Tips for use
You can do this analysis by yourself or with colleagues.
Make a large printout of the Partner Radar to use in a brainstorm. Have a look at the example of Tinnitracks to get a better understanding of what a Partner Radar can look like.
How to use
The Partner Radar helps you to identify partners of your business. Partners are divided into three different levels on the Partner Radar based on the amount of influence they have on your business.
Level 1: great influence
Partners on this level are strategic partners that are very important or even critical to your business. You have a close relationship with them and need to involve them in your decision-making process, taking their perspective into account.

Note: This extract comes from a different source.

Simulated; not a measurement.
{"formula": "Y3Si", "space_group": "Pnma", "property": "Raman spectrum", "method": {"name": "harmonic modes at Γ, from force constants by displacements in r²SCAN", "program": "The DFT code, with our own scripts for the modes and their symmetries", "known_error": "In our tests on 8 metals, half of 23 measured Raman lines were met within 2.1%, but three were 13 to 15% off."}, "notes": ["Only a few kinds of bond are examined in naming a mode's motion, so it may also stretch others.", "The lines' areas aren't calculated.", "Scattering by magnons is left out.", "The k-points can move a metal's low modes far: in our tests a denser mesh raised one by half in one metal, and made a large imaginary one real in another.", "The remaining notes are on the crystal's structure and ground state.", "r²SCAN can give a metal moments that are too large, or that the real one lacks, and can choose the wrong order."], "caution": "Some of these results are doubtful; see the notes after them.", "structure": {"cell": {"a": 7.669, "b": 9.226, "c": 6.348}, "sites": [["Y", "4c", 0.0331, 0.25, 0.1347], ["Y", "8d", 0.1769, 0.0578, 0.6516], ["Si", "4c", 0.376, 0.25, 0.9346]], "relaxed_in": "r²SCAN", "starting_structure": "a calculated one from the Open Quantum Materials Database"}, "values": {"lines_allowed_by_symmetry": 24, "strongest_line_cm-1": null, "strongest_line_percent_of_area": null, "strongest_line_efficiency_1e-9_per_cm_per_sr": null, "total_efficiency_1e-9_per_cm_per_sr": null, "lines": [{"frequency_cm-1": 62, "symmetry": "B1g", "kinetic_energy_and_motion": "Y 100%"}, {"frequency_cm-1": 63, "symmetry": "B3g", "kinetic_energy_and_motion": "Y 97%"}, {"frequency_cm-1": 73, "symmetry": "Ag", "kinetic_energy_and_motion": "Y 98%"}, {"frequency_cm-1": 84, "symmetry": "B2g", "kinetic_energy_and_motion": "Y 98%"}, {"frequency_cm-1": 101, "symmetry": "B1g", "kinetic_energy_and_motion": "Y 97%"}, {"frequency_cm-1": 102, "symmetry": "B2g", "kinetic_energy_and_motion": "Y 83%, Si 17%"}, {"frequency_cm-1": 103, "symmetry": "Ag", "kinetic_energy_and_motion": "Y 98%"}, {"frequency_cm-1": 105, "symmetry": "B3g", "kinetic_energy_and_motion": "Y 99%"}, {"frequency_cm-1": 114, "symmetry": "Ag", "kinetic_energy_and_motion": "Y 90%"}, {"frequency_cm-1": 122, "symmetry": "B2g", "kinetic_energy_and_motion": "Y 94%"}, {"frequency_cm-1": 122, "symmetry": "B1g", "kinetic_energy_and_motion": "Y 99%"}, {"frequency_cm-1": 128, "symmetry": "B3g", "kinetic_energy_and_motion": "Y 88%"}, {"frequency_cm-1": 129, "symmetry": "B2g", "kinetic_energy_and_motion": "Y 99%"}, {"frequency_cm-1": 136, "symmetry": "Ag", "kinetic_energy_and_motion": "Y 90%"}, {"frequency_cm-1": 139, "symmetry": "B1g", "kinetic_energy_and_motion": "Y 100%"}, {"frequency_cm-1": 143, "symmetry": "Ag", "kinetic_energy_and_motion": "Y 98%"}, {"frequency_cm-1": 150, "symmetry": "B3g", "kinetic_energy_and_motion": "Y 98%"}, {"frequency_cm-1": 175, "symmetry": "B2g", "kinetic_energy_and_motion": "Y 99%"}, {"frequency_cm-1": 230, "symmetry": "Ag", "kinetic_energy_and_motion": "Si 86%; stretches Y–Si"}, {"frequency_cm-1": 236, "symmetry": "B2g", "kinetic_energy_and_motion": "Si 78%, Y 22%; stretches Y–Si"}, {"frequency_cm-1": 237, "symmetry": "B1g", "kinetic_energy_and_motion": "Si 96%; stretches Y–Si"}, {"frequency_cm-1": 244, "symmetry": "B3g", "kinetic_energy_and_motion": "Si 83%, Y 17%; stretches Y–Si"}, {"frequency_cm-1": 281, "symmetry": "Ag", "kinetic_energy_and_motion": "Si 87%; stretches Y–Si"}, {"frequency_cm-1": 289, "symmetry": "B2g", "kinetic_energy_and_motion": "Si 95%; stretches Y–Si"}], "optical_modes_by_where_symmetry_allows_them": {"Raman": "7Ag + 5B1g + 7B2g + 5B3g", "infrared": "6B1u + 4B2u + 6B3u", "neither Raman nor infrared": "5Au"}}, "ground_state": {"method": "r²SCAN", "program": "dft", "energy_above_hull_meV_per_atom": 24, "magnetic_order": "ferromagnetic", "kind_of_order_is_decided_in_this_method": false}, "notes_on_the_results": {"notes": ["In r²SCAN the crystal has no gap, so any laser would be in resonance.", "Its harmonic spectrum, by frozen waves, has a mode of 325i cm⁻¹ at Γ. Harmonic force constants are symmetric, but those from this crystal's frozen waves depart from that by up to 0.77 eV/Å², where under 0.01 is usual. So the waves' forces are unsound, perhaps because the electrons didn't keep one state as the atoms moved, and they don't show whether the crystal would distort. The same may have spoilt the numbers here. r²SCAN can invent an imaginary mode in a magnetic metal: in our test it gave a stable ferromagnet (hcp Co) a large one, in two programs. In those waves only one wavevector has an imaginary mode, as in that test, so it may well be invented, and the same error may be in the other modes.", "The remaining notes are on the crystal's structure and ground state.", "The magnetic order is undecided, since the lowest states are too close to rank with confidence."]}, "run_times": {"this_property": ["r²SCAN finite-difference Γ-point phonons with their ground state (16 atoms, 200 k-points, spin-polarised): 13 min on 16 vCPUs (AMD EPYC)."]}}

Level 2: limited influence
These partners have some influence on your business. They are not critical, but they provide valuable contributions to your business. These partners may be hard to replace. You would like to inform or maybe consult these partners, but they do not have to be involved in major business decisions.
Level 3: little influence
These types of partners may provide complementary resources. Partnering with them occurs on an operational level, they have very little influence on your business.
Furthermore, there are four types of partners.
A supplier is a person or a business that supplies goods or services to you. Suppliers provide you with something that you require and that you do not have yourself. A supplier can provide you with raw materials, partially assembled components, or custom parts. A supplier can also offer intangible services like data storage, knowledge or training.
Write down the names of those that provide your business with something needed. Take into account that one supplier might have more influence than another. Divide your suppliers over the three levels.
Investors allocate capital to your business. They have the expectation of future financial return. Investors can provide capital or buy stock or bonds.
Write down every person, business or institution that has provided your business with capital, has bought stock, or has in any other way invested in your business. Take into account that one investor might have more influence than another and therefore has more influence on your business. Divide your investors over the three levels.
A collaborator is a person or a business that works with your business to realise the same goals. Together with the collaborator your business can achieve more. For instance, in collaboration you can obtain greater resources, recognition and reward. Collaboration could save your business a lot of time and money.
Write down the names of those that your business collaborates with. Keep in mind that one collaborator might be more important for your business than another. Divide your collaborators over the three levels.
There could be other kinds of partners that are specific to your business. For instance, an online store has many online partners such as affiliates, intermediaries, link partners and advertising partners.
Write down the names of the partners that are important in your market or to your business. Keep in mind that one partner might have more influence than another. Divide your other partners over the three levels.